— Text excerpt —
[Start of Attachment]

Schreiber Foods, Inc. (“Schreiber”) appeals from the judgment of the United States District Court for the Eastern District of Wisconsin. The district court vacated its prior judgment of infringement in favor of Schreiber and dismissed Schreiber’s patent infringement suit pursuant to Rule 60(b) of the Federal Rules of Civil Procedure. Schreiber Foods, Inc. v. Beatrice Cheese, Inc., 305 F.Supp.2d 939 (E.D.Wis.2004) (“Schreiber III”). We affirm the order vacating the earlier judgment, reverse the judgment of dismissal, and remand for a new trial.

BACKGROUND

Schreiber is a producer of cheese products and is the current owner of U.S. Patent Nos. 5,440,860 (“the ’860 patent”) and 5,701,724 (“the ’724 patent”), both pertaining to a method and apparatus for forming and hermetically sealing slices of food items. The ’860 patent was issued to Schreiber in 1995.

In January 1997 Schreiber, then the owner of the ’860 patent, filed suit against appellee Kustner Industries (“Kustner”) and other defendants, 1 alleging infringement of the ’860 patent. On March 31, 1997, while the case was being litigated, Schreiber assigned the ’860 patent, including all claims and causes of action thereunder, to its subsidiary, Schreiber Technologies, Inc. (J.A. at 857, 865.) Schreiber Technologies then gave Schreiber a nonexclusive license to the ’860 patent. The assignment was apparently part of a scheme to avoid state income taxes. (Br. of Appellant at 16-17.) Schreiber did not inform the defendants or the court of the assignment, and Schreiber Technologies was not joined as a party to the lawsuit.

During discovery in August 1997, Kust-ner sought from Schreiber “[a]ll documents concerning any negotiations for assignments, licenses, or security interests in the ’860 patent.” (J.A. at 651) Schreiber objected to this request on the grounds of attorney-client privilege and work product protection. It then stated that, subject to these objections, “Schreiber is not aware of any such documents.” (Id.) There was no basis to claim either privilege or work product protection with respect to the assignment agreement itself.

In December 1997, a second patent, the ’724 patent, was issued to Schreiber, and Schreiber amended its complaint to allege that Kustner also infringed the ’724 patent. As provided in the ’724 patent’s terminal disclaimer, the ’724 patent was required to be co-owned with the ’860 patent to be enforceable. In its amended *1201 complaint, Schreiber again asserted that “Schreiber [defined earlier in the complaint as “Schreiber Foods, Inc.”] owns and has standing to sue for infringement of United States Letters Patent No. 5,440,-860.” (J.A. at 161.) This statement was plainly false at the time since Schreiber was not then owner of the ’860 patent; it had been assigned to Schreiber Technologies.

In July 1998, Schreiber notified the Patent Office of the assignment of the ’860 patent to Schreiber Technologies. (J.A. at 856.) However, it still did not inform the court or its opponents of the transfer. The case proceeded to trial in August 1998. During the trial, Thomas Badciong, a Schreiber director who had been present when Schreiber’s Board had approved the assignment of the ’860 patent, falsely testified that “Schreiber Foods” owned the ’860 patent and had owned it since it was issued by the Patent Office. At the conclusion of the trial, the jury returned a special verdict finding both the ’724 and ’860 patents valid and infringed. The jury assessed damages at $26 million. Defendants moved pursuant to Federal Rule of Civil Procedure 50 for judgment notwithstanding the verdict.

[End of Attachment]

— Assigned task —
According to the court opinion on Schreiber's patent suit, to which subsidiary did Schreiber assign the ’860 patent on March 31, 1997?

— Collected material —
[Start of Attachment]

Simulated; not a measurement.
{"material": "amorphous Ga₀.₈La₀.₂O₀.₉₁N₀.₃₉ on GaN", "family": "amorphous insulators on GaN and silicon carbide", "design": {"channel": "GaN", "host": "Ga", "guest": "La", "share": 0.2, "nitrogen": 0.3}, "what": "one periodic stack of amorphous Ga₀.₈La₀.₂O₀.₉₁N₀.₃₉ and GaN(0001), with two interfaces", "formula": "Ga164La11H18N143O57", "method": "Quenched from the melt with the learned potential PET-MAD, and partly relaxed in r²SCAN with the channel's inner planes held. The barriers use this stack's line-up, HSE06 edges for the channel, and dielectric-dependent PBE0 edges for the vibrating glass. The channel is two mirrored halves, whose backs are capped with hydrogen and face each other across a gap.", "check_against_measurements": {"summary": "Barriers for holes were compared with 18 photoemission values from three groups, mostly of simple oxides on GaN. A change of insulator within one group's values was 0.63 eV off, against 1.03 eV for predicting no change, but among the metal oxides alone it was hardly better than predicting no change. Barriers for electrons failed the same check (1.6 eV off, no better than no change), and oxynitrides, the interface's own dipole and the other properties are unchecked.", "properties": {"barrier for holes": {"bar": "missed, with an error in a change of 0.63 eV, where 0.5 was allowed and predicting no change gives 1.03", "least_change_taken_as_resolved": "0.65 eV"}}, "failed": {"barrier for electrons": "an error in a change of 1.63 eV, against a bar of 0.50 and 1.60 for predicting no change"}}, "known_limit": "Against 12 measured cases on GaN and SiC, ten of this method's conduction edges were within about 0.8 eV, as often high as low. MgO's was about 3 eV too low, and that of an oxide of Al and Ti 1.5 eV too high. So a change in the barrier for electrons between insulators was no better than predicting none.", "caveats": ["By our own rule, a cell is partly crystallised if its cations' strongest Bragg peak is over half a perfect crystal's. Glassy ones have 0.15 to 0.4 of it, and some lie between.", "The hybrid's gaps of these glasses can miss those of real films by about 2 eV either way. 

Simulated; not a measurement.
{"formula": "UO2Cl2", "space_group": "Pnma", "property": "point defect", "of": {"defect": "V on U's site"}, "method": {"name": "HSE06 supercell at one k-point, with the atoms held where r²SCAN left them after a search in PBEsol, and corrected for its size", "program": "VASP 6.6.1, with our DFT code for the band gap and the permittivities, and pydefect 0.10.1 for the correction", "known_error": "Twelve levels of V to Ni in five semiconductors, none an oxide or halide, lay 0.2 eV too near the valence band on average and up to 0.75."}, "notes": ["Charges from +1 to −2 were calculated, in a supercell of 60 atoms whose images lie 10.3 Å apart. There, at one mean-value k-point, away from Γ, VASP relaxed 17 defect structures with PBEsol, and then, with r²SCAN, the best at each charge that the defect held. A relaxation stops, often at its first step in the second functional, once it is predicted to gain under 4 meV more in the first or 8 meV in the second, and that gain is counted. One that runs out of steps may have up to 50 meV left. The size correction (after Kumagai and Oba) uses a static permittivity of 5.3 to 14.3 by axis.", "Where V has a partly filled d or f shell, its levels are less sure, since its structures and spins come from semilocal functionals, and a hybrid too can misplace such a shell. Much of the conduction-band bottom lies on U, whose 5f levels r²SCAN misplaces, so the defect's levels are less sure than usual.", "This V has no valence electron left to give once the defect's charge is −1, so at +1 the further holes are on the host's atoms. Only the nearest neighbours are listed, so longer bonds may be left out.", "The remaining notes are on the crystal's structure and ground state.", "Where empty 5f levels set the gap, that in r²SCAN can be far narrower than a hybrid functional's, and we haven't tested it against measurement.", "With spin–orbit coupling a gap in r²SCAN is usually too narrow, so it needn't be nearer the real one than the gap without."], "caution": "Some of these results are doubtful; see the notes after them.", "values": {"host_band_gap_eV": 3.43, "stable_charges": [1, 0, -1], "transition_levels": [{"charges": "+1/0", "above_valence_band_eV": 1.68, "below_conduction_band_eV": 1.75}, {"charges": "0/-1", "above_valence_band_eV": 1.77, "below_conduction_band_eV": 1.66}]}, "structure": {"cell": {"a": 5.792, "b": 8.471, "c": 8.79}, "sites": [["U", "4c", 0.0665, 0.25, 0.0699], ["O", "4c", 0.2999, 0.25, 0.9449], ["O", "4c", 0.3334, 0.25, 0.2908], ["Cl", "8d", 0.1824, 0.558, 0.1256]], "relaxed_in": "r²SCAN", "starting_structure": "a measured one from the Crystallography Open Database"}, "ground_state": {"method": "r²SCAN", "program": "our DFT code", "energy_above_hull_meV_per_atom": 0, "magnetic_order": "none"}, "notes_on_the_results": {"notes": ["VASP then ran HSE06 on three of the defect's structures and on the perfect cell, with the atoms held. Those are the states that were stable in r²SCAN or might become so, with any other spin that lay lowest in PBEsol but that neither of the two could hold, and the hybrid hasn't tested any other charge. The valence-band top is the perfect cell's highest level, moved by r²SCAN's step from its k-point to the true top, and the gap of 3.4 eV is HSE06's by our DFT code. These values leave out spin–orbit coupling, which narrows the ground state's gap by 0.34 eV.", "As the Fermi level rises through the gap, the defect's charge goes from +1 to 0, then −1. (+1/0) lies 1.68 eV above the valence-band top and 1.75 eV below the conduction-band bottom. (0/−1) lies 1.77 eV above the valence-band top and 1.66 eV below the conduction-band bottom.", "Counting from the valence-band top, the study from r²SCAN's energies, in the same gap, has (+1/0) at 1.38 eV; (0/−1) at 1.59 eV.", "At a charge of −1, it has 2 O at 1.59 to 1.69 Å, where U had 2 O at 1.74 to 1.82 Å, and lies 0.9 Å off the site, and one O atom has moved 1.0 Å towards the defect's site. At a charge of 0, with one unpaired electron and 93% of the atoms' spin on two Cl, it has 3 O at 1.59 to 2.09 Å and 1 Cl at 2.28 Å, where U had 2 O at 1.74 to 1.82 Å, and lies 1.0 Å off the site, and one O atom has moved 0.9 Å towards the defect's site. At a charge of +1, it has 3 O at 1.59 to 2.07 Å and 1 Cl at 2.25 Å, where U had 2 O at 1.74 to 1.82 Å, and lies 1.0 Å off the site, and one O atom has moved 0.9 Å towards the defect's site, and two Cl have formed a bond of 1.97 Å.", "At a charge of −1, HSE06 leaves a force of 1.5 eV/Å, net of any in the perfect cell, on an atom, so that state might gain up to some tenths of an eV by relaxing.", "The charge 0 is stable by only 0.05 eV, which is within this method's error, so it may not be stable at all. HSE06 often makes so wide a gap too narrow, by a few tenths of an eV or, in the widest, by over 2 eV, so levels may lie further from one edge or both than is given, and one just inside the true gap may be missed."]}, "run_times": {"this_property": ["Our DFT code, r²SCAN single point (20 atoms, 24 k-points): 41 s on 4 vCPUs (AMD EPYC).", "Our DFT code, HSE06 single point with band energies (20 atoms, 36 k-points, bands at 3 k-points): 5.5 min on 16 vCPUs (Intel Xeon).", "Our DFT code, r²SCAN single point with band energies (20 atoms, 54 k-points, bands at 4 k-points): 10 s on 4 vCPUs (AMD EPYC).", "Our DFT code, r²SCAN DFPT Γ-point phonons, permittivity and Born charges with their ground state (20 atoms, 54 k-points, 96-point k-mesh for the field's response in a reduced basis): 18 min on 16 vCPUs (Intel Xeon).", "pydefect, finite-size charge corrections, 17 runs: 2 to 3 s each on 4 vCPUs, summing to 43 s.", "Its runs, timed or not, include those on the perfect crystal, and the semilocal search for the defect's structures."]}}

[End of Attachment]

— Task answer —
Schreiber Technologies, Inc.